#### Task brief
According to the article on the lawsuits over Google's location data collection, which act does Racine's suit accuse Google of violating?

Illustration by Alex Castro

The attorneys general of three states and the District of Columbia are suing Google for the allegedly deceptive collection of location data on Android. The complaints, which build on a 2020 lawsuit filed by the Arizona Attorney General, allege that Google’s “complex web” of settings obfuscated whether users were sharing their location at a given moment. Furthermore, they allege Google pushed Android users with “repeated nudging, misleading pressure tactics, and evasive and deceptive descriptions” to share more information either “inadvertently or out of frustration.”

“Google falsely led consumers to believe that changing their account and device settings would allow customers to protect their privacy and control what personal data the company could access,” said DC Attorney General Karl Racine in a statement. “The truth is that contrary to Google’s representations it continues to systematically surveil customers and profit from customer data.”

Racine’s suit, filed today, accuses Google of violating DC’s Consumer Protection Procedures Act. State attorneys general from Washington, Texas, and Indiana are also filing similar suits in their own jurisdictions.

The DC complaint claims that Google’s settings “purport to give consumers control over the location data Google collects and uses. But Google’s misleading, ambiguous, and incomplete descriptions of these settings all but guarantee that consumers will not understand when their location is collected and retained by Google or for what purposes.” Like the earlier lawsuit from Arizona Attorney General Mark Brnovich, the DC suit draws heavily on a 2018 Associated Press report that found “many Google services on Android devices and iPhones store your location data even if you’ve used a privacy setting that says it will prevent Google from doing so.”

An Arizona judge dealt a blow to the Arizona lawsuit last year by denying a request for summary judgment, saying there wasn’t strong enough evidence that Google had actually misled consumers. The judge recommended the case move forward with a jury trial to resolve “a myriad of factual issues,” a path that Brnovich indicated he would pursue.

Reached for comment, Google denied the claims in the suit, pointing to recent changes like the ability to auto-delete location history.

“The attorneys general are bringing a case based on inaccurate claims and outdated assertions about our settings,” said Google policy spokesperson José Castañeda. “We have always built privacy features into our products and provided robust controls for location data.”

Correction January 26th: A previous version of this article misstated the year an Arizona judge made a ruling against that state’s lawsuit; the ruling was made in 2021, not 2022. We regret the error.

#### Source information

{"compound": "RbAgGaF6 (rubidium silver gallium fluoride)", "space_group": "C2", "system": "(100) surface plane, 5.7 Å thick film", "method": "DFT-HSE06", "remark": "doubtful: it includes the strain energy of another functional's geometry", "surface energy γ [J m⁻²]": 0.26}
{"compound": "intermetallic Zr4PtAg", "space_group": "P4/mmm", "system": "(101) surface plane, 9.5 Å thick film", "method": "PET-MAD-S 1.6 (machine-learned potential)", "surface energy γ [J m⁻²]": 1.98}
{"compound": "CaAlAsO", "space_group": "P63mc", "system": "(11-20) surface plane, 9.7 Å thick film", "method": "DFT-PBEsol", "surface energy γ [J m⁻²]": 0.85}
{"compound": "intermetallic Ca5Mg4Y", "space_group": "P4/mmm", "system": "(101) surface plane, 15.2 Å thick film", "method": "r2SCAN+SOC", "remark": "doubtful: it includes the strain energy of another functional's geometry", "surface energy γ [J m⁻²]": 0.72}
{"compound": "V2CrB6 (vanadium chromium boride)", "space_group": "P6/mmm", "system": "(10-10) surface plane, 17.8 Å thick film", "method": "SevenNet-0 (machine-learned potential)", "surface energy γ [J m⁻²]": 2.51}
{"compound": "Cu2SiSe3", "space_group": "Imm2", "system": "(010) surface plane, 11.5 Å thick film", "method": "DFT (LDA)", "remark": "doubtful: it includes the strain energy of another functional's geometry", "surface energy γ [J m⁻²]": 0.39}
{"compound": "RaSb2O6", "space_group": "P-31m", "system": "(10-11) surface, 11.0 Å film", "method": "DFT-HSE06", "surface energy γ [J m⁻²]": 0.78}
{"compound": "CuBiS2 (copper bismuth sulfide)", "space_group": "R-3m", "system": "(11-20) surface plane, 8.3 Å thick film", "method": "rVV10", "remark": "doubtful: it includes the strain energy of another functional's geometry", "surface energy γ [J m⁻²]": 0.37}
{"compound": "Zr3O (zirconium oxide)", "space_group": "R-3c", "system": "(10-10) surface plane, 6.5 Å thick film", "method": "r2SCAN+rVV10", "remark": "doubtful: it includes the strain energy of another functional's geometry", "surface energy γ [J m⁻²]": 2.12}
{"compound": "intermetallic NbPtAu", "space_group": "Cmcm", "system": "(001) surface plane, 11.6 Å thick film", "method": "PET-MAD-S 1.6 (machine-learned potential)", "surface energy γ [J m⁻²]": 1.97}
{"compound": "ordered TaW0.2Mo0.8", "space_group": "P4/mmm", "system": "(110) surface plane, 9.0 Å thick film", "method": "DFT-r2SCAN", "surface energy γ [J m⁻²]": 2.91}
{"compound": "MnAl", "space_group": "Pm-3m", "system": "(110) surface, 18.5 Å film", "method": "optB86b-vdW", "remark": "doubtful: it includes the strain energy of another functional's geometry", "surface energy γ [J m⁻²]": 2.05}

{"formula": "NbOCl3·H2O", "sg": "P21/m", "xc": "hybrid DFT (HSE06)", "calculated electronic band gap [eV]": 4.2}
{"formula": "K2CuBi intermetallic", "sg": "Cmcm", "xc": "r2SCAN+rVV10", "calculated electronic band gap [eV]": 1.2}
{"formula": "KGeF3", "sg": "R3m", "xc": "hybrid DFT (HSE06)", "calculated electronic band gap [eV]": 5.5}
{"formula": "ZnAl2O4 spinel", "sg": "Fd-3m", "xc": "hybrid DFT (HSE06)", "calculated electronic band gap [eV]": 6.0}
{"formula": "A15 Mo3Al", "sg": "Pm-3n", "lab value": "band gap 0 eV (A15, a metal, no gap)", "xc": "DFT (r2SCAN)", "calculated electronic band gap [eV]": 0.0}
{"formula": "selenium", "sg": "P-3m1", "lab value": "Se (grey selenium): band gap 1.8 eV (300 K)", "xc": "r2SCAN+D4", "calculated electronic band gap [eV]": 0.4}
{"formula": "WSI4", "sg": "I4", "xc": "hybrid DFT (HSE06)", "calculated electronic band gap [eV]": 1.2}
{"formula": "CdKBS3", "sg": "P1", "xc": "G0W0 with spin-orbit coupling", "calculated electronic band gap [eV]": 3.8}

DFT results

At the DFT-PBEsol level, K3HCl2 in P-3m1 (uniaxial [11-20] strain of +1.5%) shows an ε(0) of 6.4.
According to DFT-PBEsol, Al2SbAs in P-4m2 (1 + 1 superlattice) (remark: doubtful) has an ε(0) of 12.8.
According to DFT-r2SCAN, K2HfH6 in P-62m has an ε(0) of 6.9.
At the DFT-r2SCAN level, NaZn2AlSe3S in Cm shows an ε(0) of 8.3.
At the DFT-r2SCAN level, CsAg2RhF6 in R-3 (uniaxial [11-20] strain of +0.8%) shows an ε(0) of 6.4.
At the DFT-r2SCAN level, SiO2 in P21/c (+0.75% biaxial strain in the (100) plane) shows an ε(0) of 3.8. Experimentally, unstrained SiO2 (amorphous, fused silica) has a static permittivity of 3.75 (293 K).
At the DFT-PBEsol level, FrNa2TaO4 in I-42m shows an ε(0) of 7.1.
According to DFT-PBEsol, Ca2LaTaO6 in R-3 (under biaxial strain of +1.6% in the (0001) plane) has an ε(0) of 30.6. Experiment gives unstrained Ca2LaTaO6 (P21/c) a static permittivity of 23 (ceramic, at microwave frequency).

First-principles data

1. NiCo3Rh2Ti2 [Fmmm, No. 69]: r2SCAN meta-GGA average distance from Ni to its 12 nearest neighbors 2.580 Å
Task: estimate the PBEsol ΔSCF on r2SCAN geometries result for an O atom (bonded to 1 Al at 1.88 Å and 3 Mo at 2.06 to 2.17 Å; 1.2 Å outside the electrode's outer plane) in a stack of Mo(110)–amorphous Al₂O₃–Mo(110) junction with O added at an areal density of 6.2 nm⁻² (remark: atoms' shifts narrowly missed their lab check; one small model of the interface; the stack has a lower, rebuilt form; the shift's zero is unsure by a few tenths of an eV).
Answer: core-level shift (CLS) of O 1s from its mean binding energy in amorphous Al₂O₃ between 3 and 5.5 Å from the metal -0.80 eV, initial-state contribution to the O 1s core-level shift relative to the mean line in the amorphous Al₂O₃ at 3 to 5.5 Å from the metal 0.72 eV and core-hole screening contribution to the O 1s shift with respect to the average line in the amorphous Al₂O₃ between 3 and 5.5 Å from the metal -1.52 eV

Task: estimate the HSE06 on r2SCAN geometries result for a Zn atom (neighbours O at 1.89, 2.04 and 2.09 Å; nearest metal Zn at 2.56 Å; 2.07 Å from the defect) at an O vacancy (charge +1; the missing O was bonded to 1 In, 1 Ga and 2 Zn; nearest metals Zn at 1.8 Å, Zn at 2.1 Å, In at 2.1 Å, Ga at 2.4 Å and Zn at 3.5 Å) in amorphous oxide with a metal composition of In:Ga:Zn = 1:1:2 (remark: a learned potential made the glass; it may ionize in a larger cell; this form is never the stable one in HSE06).
Answer: site-projected s spin magnetisation (PAW sphere) 0.049 electrons, l = 1 projected spin population in the atom's PAW augmentation sphere 0.050 electrons and d component of the site-projected spin magnetisation (PAW sphere) 0.012 electrons

Task: estimate the r2SCAN on r2SCAN+rVV10 geometries result for a Xe atom (bonded to Ni of the surface) of reacted XeF2 (split into Xe (on Ni) and 2 × F (on Si)) on clean (010) face of orthorhombic NiSi (Pnma, shortest axis b) (coverage 0.89 per nm²) (remark: the thin slab distorts; the surface is metastable, as it has a lower form; other products may be lower).
Answer: Xe Bader charge (ground state) 0.06 e, Bader atomic charge q(Xe) in the core-hole final state, hole charge counted 0.83 e and core-hole-induced increase in the adsorbate's Bader electron count (overestimates CT) 0.27

Task: estimate the rev-vdW-DF2//r2SCAN+rVV10 result for InCl3 adsorbed on amorphous InGaZnO4 with 6.9 OH per nm² (coverage 0.86 per nm², intact) (remark: not checked against measurements; partly dissociated, with a bond stretched by over 18%; one small patch, and a learned potential made the glass; counts from the monomer, though the vapour can be largely dimers; the surface is metastable, as it has a lower form; a bond of the surface opens).
Answer: binding energy to the surface (negative if bound) -2.42 eV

#### Response to this exercise
DC's Consumer Protection Procedures Act